The number of lines containing "disagree" is the only answer wanted; work it out from the entries below.

[GIVEN RECORDS Boundary: Start]

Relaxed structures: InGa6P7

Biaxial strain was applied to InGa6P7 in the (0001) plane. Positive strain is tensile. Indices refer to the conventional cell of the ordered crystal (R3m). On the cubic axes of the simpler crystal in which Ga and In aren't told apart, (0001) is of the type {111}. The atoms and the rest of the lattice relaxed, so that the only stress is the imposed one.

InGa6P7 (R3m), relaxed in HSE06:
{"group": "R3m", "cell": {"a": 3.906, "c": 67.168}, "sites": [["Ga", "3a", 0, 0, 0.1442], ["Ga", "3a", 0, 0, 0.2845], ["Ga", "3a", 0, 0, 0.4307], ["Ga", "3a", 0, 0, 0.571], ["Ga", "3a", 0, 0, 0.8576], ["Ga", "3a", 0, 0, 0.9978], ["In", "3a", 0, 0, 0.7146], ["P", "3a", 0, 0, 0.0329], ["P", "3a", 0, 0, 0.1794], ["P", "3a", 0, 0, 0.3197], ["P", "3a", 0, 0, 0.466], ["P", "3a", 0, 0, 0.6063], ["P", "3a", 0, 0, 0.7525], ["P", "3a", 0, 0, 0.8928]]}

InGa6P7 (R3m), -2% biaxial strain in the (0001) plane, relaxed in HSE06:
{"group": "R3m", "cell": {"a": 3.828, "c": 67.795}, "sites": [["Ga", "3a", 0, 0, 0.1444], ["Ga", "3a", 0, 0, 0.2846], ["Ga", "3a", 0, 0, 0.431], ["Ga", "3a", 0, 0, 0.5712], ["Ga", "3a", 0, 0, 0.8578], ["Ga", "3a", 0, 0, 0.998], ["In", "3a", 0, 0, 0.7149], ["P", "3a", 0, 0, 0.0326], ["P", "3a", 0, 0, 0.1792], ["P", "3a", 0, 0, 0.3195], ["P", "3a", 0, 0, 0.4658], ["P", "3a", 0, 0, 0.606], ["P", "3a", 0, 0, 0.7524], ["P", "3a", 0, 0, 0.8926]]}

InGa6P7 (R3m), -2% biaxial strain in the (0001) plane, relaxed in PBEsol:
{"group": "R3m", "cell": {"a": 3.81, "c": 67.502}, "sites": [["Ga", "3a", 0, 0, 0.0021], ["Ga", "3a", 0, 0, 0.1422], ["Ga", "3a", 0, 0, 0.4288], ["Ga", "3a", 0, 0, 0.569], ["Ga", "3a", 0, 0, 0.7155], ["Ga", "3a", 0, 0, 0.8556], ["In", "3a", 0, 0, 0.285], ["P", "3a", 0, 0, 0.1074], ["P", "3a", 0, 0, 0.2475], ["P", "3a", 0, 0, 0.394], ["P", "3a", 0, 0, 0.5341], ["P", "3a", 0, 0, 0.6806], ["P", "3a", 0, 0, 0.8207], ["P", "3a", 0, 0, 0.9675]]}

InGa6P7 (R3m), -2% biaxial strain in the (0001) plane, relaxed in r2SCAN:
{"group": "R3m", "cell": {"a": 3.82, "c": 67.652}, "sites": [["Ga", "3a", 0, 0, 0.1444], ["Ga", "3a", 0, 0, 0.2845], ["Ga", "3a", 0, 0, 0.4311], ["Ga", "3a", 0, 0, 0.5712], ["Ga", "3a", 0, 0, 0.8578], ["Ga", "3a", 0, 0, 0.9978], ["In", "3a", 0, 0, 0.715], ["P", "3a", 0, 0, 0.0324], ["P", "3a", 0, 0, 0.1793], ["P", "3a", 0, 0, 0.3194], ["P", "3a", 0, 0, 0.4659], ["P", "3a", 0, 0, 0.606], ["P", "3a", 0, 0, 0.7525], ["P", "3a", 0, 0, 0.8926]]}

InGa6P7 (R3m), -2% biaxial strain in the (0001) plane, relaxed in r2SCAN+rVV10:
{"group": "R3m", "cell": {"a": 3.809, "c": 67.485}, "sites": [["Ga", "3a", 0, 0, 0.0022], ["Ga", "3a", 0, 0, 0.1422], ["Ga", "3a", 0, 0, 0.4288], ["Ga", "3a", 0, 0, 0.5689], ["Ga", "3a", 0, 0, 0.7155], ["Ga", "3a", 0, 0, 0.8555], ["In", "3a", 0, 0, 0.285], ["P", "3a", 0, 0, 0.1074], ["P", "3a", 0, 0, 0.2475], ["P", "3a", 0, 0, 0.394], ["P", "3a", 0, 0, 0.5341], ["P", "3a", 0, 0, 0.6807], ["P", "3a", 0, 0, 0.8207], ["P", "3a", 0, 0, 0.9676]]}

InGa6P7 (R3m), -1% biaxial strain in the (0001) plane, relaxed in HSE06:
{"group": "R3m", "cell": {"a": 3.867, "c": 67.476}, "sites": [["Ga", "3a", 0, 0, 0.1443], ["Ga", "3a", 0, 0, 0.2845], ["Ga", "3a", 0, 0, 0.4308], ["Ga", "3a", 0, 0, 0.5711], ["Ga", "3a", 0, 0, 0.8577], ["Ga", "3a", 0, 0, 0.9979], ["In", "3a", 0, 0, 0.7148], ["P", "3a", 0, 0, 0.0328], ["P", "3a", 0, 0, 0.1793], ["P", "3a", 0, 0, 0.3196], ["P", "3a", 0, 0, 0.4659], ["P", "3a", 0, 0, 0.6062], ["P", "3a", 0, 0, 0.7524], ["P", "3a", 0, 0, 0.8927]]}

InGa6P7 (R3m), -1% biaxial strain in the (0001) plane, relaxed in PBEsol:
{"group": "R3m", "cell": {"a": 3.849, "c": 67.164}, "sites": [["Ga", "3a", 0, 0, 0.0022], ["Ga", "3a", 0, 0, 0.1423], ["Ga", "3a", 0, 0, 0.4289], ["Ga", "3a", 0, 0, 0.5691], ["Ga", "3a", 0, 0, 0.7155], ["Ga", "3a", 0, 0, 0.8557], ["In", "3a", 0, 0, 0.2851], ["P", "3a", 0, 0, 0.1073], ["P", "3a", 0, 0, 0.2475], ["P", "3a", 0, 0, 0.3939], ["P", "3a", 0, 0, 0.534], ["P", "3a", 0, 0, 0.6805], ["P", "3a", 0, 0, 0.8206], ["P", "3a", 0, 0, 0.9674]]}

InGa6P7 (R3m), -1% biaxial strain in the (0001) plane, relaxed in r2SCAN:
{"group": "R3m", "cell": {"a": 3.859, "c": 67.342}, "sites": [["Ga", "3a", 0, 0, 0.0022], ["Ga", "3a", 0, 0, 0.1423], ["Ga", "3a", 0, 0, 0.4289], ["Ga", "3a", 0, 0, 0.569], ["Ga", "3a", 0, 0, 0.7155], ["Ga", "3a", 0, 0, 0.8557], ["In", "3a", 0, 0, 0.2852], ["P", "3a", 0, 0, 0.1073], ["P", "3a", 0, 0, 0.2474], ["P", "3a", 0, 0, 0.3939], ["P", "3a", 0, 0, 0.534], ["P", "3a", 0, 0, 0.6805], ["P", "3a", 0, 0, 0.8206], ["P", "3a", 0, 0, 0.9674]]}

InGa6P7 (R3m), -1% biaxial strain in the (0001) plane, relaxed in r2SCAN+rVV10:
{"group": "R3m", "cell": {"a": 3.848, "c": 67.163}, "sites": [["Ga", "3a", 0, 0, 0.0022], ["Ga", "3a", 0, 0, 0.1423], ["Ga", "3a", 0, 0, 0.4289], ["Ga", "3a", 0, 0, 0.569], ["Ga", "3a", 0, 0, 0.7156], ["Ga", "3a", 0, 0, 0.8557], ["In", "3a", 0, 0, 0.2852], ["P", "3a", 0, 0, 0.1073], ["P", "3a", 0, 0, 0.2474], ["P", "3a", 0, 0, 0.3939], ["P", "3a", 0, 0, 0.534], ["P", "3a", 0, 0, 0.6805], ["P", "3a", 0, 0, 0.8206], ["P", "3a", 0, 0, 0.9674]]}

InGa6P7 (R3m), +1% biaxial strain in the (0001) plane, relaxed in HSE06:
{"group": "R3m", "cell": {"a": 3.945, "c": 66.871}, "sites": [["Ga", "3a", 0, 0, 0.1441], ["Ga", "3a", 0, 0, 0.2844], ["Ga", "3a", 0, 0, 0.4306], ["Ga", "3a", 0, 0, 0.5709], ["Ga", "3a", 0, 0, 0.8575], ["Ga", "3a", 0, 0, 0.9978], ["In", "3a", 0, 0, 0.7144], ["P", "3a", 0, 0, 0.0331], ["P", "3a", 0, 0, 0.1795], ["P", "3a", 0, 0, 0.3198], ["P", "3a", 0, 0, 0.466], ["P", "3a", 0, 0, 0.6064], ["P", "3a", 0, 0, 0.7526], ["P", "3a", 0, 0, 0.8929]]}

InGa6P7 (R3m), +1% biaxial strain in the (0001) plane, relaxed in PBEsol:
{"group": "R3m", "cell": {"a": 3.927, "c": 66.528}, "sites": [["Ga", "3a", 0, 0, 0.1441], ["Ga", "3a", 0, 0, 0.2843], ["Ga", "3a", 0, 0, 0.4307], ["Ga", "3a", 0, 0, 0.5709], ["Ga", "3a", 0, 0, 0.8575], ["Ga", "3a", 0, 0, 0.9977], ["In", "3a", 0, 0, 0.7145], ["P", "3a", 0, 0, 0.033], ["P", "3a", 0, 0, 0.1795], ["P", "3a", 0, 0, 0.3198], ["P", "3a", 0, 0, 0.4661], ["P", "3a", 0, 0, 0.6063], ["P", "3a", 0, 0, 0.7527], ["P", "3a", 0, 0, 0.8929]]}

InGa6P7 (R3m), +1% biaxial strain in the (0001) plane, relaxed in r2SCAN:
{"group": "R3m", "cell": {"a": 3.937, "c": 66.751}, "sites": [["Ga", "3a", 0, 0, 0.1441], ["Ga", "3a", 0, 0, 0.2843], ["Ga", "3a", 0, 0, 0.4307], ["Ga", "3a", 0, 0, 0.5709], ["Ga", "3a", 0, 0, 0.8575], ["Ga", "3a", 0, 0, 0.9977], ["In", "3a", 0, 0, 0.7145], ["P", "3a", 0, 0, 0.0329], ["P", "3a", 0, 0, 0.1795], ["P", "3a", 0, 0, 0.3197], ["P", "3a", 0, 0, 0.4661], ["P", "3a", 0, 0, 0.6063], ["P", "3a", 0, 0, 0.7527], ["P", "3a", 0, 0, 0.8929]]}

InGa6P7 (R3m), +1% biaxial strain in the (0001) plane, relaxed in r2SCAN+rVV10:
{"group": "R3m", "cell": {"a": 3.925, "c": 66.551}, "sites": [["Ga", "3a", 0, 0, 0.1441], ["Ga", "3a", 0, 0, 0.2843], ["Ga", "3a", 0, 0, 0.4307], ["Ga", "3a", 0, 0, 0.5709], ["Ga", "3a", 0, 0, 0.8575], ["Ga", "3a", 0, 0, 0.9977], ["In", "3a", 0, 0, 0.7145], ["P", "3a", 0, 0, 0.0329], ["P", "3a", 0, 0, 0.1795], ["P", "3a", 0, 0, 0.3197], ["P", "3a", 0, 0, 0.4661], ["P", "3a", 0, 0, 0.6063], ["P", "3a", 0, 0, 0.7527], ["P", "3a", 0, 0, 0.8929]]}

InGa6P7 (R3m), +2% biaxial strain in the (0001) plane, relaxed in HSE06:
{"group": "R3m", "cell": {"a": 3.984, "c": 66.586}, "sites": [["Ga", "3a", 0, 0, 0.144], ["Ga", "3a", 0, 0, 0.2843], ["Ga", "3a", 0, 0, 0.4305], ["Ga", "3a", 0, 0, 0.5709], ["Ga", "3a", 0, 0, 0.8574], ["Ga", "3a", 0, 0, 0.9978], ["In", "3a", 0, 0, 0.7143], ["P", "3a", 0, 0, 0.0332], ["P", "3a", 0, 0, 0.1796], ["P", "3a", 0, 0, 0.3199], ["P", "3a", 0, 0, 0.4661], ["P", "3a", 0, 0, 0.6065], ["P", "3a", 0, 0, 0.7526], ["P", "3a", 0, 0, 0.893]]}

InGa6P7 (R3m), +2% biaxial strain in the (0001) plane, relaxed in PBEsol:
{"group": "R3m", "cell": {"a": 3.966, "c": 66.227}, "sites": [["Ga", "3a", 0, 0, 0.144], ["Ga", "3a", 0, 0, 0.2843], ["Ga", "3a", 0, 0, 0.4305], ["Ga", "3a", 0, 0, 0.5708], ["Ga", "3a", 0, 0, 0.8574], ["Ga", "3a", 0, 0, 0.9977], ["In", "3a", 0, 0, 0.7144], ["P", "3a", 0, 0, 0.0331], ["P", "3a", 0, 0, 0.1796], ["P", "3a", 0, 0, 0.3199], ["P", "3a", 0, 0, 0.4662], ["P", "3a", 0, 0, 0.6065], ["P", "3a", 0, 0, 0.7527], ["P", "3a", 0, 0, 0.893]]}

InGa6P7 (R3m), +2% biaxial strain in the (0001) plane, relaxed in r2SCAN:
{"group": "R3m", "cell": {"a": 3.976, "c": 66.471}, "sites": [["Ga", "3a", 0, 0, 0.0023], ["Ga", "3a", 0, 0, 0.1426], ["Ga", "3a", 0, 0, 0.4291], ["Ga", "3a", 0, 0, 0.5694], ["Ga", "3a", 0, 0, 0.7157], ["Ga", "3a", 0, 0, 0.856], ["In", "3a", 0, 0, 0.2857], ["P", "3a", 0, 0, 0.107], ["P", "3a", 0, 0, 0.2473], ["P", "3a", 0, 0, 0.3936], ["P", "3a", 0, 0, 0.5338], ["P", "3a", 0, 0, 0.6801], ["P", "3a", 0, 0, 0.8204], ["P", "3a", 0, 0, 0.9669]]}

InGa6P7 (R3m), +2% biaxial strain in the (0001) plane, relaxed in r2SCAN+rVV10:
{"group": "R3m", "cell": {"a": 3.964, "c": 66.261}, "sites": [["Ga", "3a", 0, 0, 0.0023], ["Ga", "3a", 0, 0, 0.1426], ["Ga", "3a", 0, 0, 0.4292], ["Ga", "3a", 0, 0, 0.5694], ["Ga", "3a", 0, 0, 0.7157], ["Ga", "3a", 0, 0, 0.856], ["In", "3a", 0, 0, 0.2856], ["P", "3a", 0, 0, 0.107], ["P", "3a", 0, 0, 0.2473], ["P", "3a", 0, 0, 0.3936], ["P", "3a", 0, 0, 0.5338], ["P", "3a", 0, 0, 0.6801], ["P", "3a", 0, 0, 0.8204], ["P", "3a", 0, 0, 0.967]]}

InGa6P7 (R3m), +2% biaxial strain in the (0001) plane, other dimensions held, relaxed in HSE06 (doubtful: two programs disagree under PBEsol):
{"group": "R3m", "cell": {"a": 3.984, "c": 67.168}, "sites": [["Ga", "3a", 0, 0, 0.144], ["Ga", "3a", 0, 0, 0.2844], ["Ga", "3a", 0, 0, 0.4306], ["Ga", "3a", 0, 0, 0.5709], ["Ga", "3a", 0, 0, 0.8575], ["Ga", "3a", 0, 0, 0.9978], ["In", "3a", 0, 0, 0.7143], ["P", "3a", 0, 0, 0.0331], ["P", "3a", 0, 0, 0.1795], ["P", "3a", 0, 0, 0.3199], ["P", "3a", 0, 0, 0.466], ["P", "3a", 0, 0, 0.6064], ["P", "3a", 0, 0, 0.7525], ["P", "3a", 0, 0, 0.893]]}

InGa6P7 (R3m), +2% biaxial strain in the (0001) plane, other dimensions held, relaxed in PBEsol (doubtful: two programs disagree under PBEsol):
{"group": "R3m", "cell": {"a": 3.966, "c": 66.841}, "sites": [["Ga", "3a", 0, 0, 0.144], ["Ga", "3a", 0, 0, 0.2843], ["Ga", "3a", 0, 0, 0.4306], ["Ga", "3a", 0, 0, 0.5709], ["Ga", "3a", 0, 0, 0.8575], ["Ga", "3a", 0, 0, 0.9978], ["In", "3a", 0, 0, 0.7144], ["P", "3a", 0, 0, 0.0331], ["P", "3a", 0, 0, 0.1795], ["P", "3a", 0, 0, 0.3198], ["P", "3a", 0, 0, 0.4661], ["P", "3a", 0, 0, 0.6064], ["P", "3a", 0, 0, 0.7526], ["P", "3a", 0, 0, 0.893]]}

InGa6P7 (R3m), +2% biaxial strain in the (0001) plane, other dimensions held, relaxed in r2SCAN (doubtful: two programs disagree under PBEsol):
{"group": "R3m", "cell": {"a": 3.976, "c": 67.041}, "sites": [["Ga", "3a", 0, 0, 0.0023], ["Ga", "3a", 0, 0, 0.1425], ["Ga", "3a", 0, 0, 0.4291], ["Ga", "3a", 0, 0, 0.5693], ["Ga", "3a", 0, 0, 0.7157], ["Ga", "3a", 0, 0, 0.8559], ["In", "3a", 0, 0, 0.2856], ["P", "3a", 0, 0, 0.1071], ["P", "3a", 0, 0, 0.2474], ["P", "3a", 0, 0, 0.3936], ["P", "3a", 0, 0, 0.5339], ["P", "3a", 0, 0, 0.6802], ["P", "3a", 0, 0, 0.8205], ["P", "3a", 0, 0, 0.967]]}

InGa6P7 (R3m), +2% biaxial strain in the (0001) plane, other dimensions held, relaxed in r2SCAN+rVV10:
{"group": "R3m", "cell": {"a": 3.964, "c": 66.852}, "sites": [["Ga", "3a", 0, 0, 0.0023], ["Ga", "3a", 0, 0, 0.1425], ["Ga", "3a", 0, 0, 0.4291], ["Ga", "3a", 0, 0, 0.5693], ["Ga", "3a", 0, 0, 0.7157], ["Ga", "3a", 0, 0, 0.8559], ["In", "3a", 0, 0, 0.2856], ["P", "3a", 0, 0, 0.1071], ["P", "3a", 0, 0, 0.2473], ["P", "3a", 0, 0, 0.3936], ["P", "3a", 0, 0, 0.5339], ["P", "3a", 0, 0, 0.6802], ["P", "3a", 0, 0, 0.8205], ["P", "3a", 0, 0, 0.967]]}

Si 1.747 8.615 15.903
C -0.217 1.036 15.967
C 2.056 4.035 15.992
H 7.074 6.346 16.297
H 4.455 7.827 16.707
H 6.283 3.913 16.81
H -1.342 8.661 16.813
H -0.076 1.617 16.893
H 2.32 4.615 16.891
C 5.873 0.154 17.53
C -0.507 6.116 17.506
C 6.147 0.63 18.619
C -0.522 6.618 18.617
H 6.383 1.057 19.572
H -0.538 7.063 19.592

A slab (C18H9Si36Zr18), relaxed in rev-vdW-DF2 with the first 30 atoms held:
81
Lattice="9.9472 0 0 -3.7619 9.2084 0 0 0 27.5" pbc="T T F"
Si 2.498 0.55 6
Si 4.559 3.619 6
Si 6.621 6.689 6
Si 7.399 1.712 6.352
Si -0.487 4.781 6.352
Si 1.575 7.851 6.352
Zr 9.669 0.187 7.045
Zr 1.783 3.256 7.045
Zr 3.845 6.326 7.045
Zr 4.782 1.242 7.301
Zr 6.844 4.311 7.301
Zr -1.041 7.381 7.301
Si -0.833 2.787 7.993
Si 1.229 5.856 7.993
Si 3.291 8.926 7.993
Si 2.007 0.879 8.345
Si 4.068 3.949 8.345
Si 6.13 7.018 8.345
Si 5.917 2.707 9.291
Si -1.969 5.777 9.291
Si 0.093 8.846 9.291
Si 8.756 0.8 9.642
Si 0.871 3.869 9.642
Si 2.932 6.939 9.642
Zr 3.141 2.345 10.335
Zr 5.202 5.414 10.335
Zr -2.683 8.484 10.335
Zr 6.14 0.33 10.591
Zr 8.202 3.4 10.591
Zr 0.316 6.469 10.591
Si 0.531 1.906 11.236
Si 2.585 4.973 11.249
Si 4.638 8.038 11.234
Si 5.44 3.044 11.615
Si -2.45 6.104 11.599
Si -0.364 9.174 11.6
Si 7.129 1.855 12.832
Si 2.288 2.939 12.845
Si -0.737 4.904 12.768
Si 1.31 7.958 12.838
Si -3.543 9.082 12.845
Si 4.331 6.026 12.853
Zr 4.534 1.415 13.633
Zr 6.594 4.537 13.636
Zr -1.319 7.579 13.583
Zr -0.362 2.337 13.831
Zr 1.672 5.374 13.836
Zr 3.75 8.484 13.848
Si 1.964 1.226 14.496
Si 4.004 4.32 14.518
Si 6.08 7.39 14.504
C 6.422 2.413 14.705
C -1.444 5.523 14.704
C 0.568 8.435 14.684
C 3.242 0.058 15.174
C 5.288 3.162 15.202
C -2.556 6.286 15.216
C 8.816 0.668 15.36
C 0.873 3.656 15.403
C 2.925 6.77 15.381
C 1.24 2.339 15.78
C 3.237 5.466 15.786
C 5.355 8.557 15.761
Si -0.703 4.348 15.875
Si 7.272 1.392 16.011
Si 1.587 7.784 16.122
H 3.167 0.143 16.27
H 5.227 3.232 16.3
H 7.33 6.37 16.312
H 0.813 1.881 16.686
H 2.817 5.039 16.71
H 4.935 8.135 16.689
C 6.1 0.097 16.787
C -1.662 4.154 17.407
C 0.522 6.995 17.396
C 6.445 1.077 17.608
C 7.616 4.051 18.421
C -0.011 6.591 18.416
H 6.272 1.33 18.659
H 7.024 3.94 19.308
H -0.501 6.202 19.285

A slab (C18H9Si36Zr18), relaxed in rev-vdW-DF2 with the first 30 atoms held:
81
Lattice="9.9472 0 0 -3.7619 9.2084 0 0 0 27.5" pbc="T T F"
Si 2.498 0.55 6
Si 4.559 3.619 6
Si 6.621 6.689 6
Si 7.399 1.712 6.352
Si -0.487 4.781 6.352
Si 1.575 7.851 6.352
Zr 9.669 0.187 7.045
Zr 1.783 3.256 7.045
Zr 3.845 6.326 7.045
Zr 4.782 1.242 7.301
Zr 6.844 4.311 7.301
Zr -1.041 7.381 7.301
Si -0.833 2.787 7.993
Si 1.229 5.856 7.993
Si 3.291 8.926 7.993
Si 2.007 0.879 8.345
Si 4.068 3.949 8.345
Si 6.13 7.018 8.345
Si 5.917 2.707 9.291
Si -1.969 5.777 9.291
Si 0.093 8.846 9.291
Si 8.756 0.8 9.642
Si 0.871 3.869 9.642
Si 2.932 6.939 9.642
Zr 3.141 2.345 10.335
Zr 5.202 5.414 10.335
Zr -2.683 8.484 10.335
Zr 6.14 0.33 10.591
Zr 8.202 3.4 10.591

[GIVEN RECORDS Boundary: End]

■ SOLUTION TO THIS TASK ■
3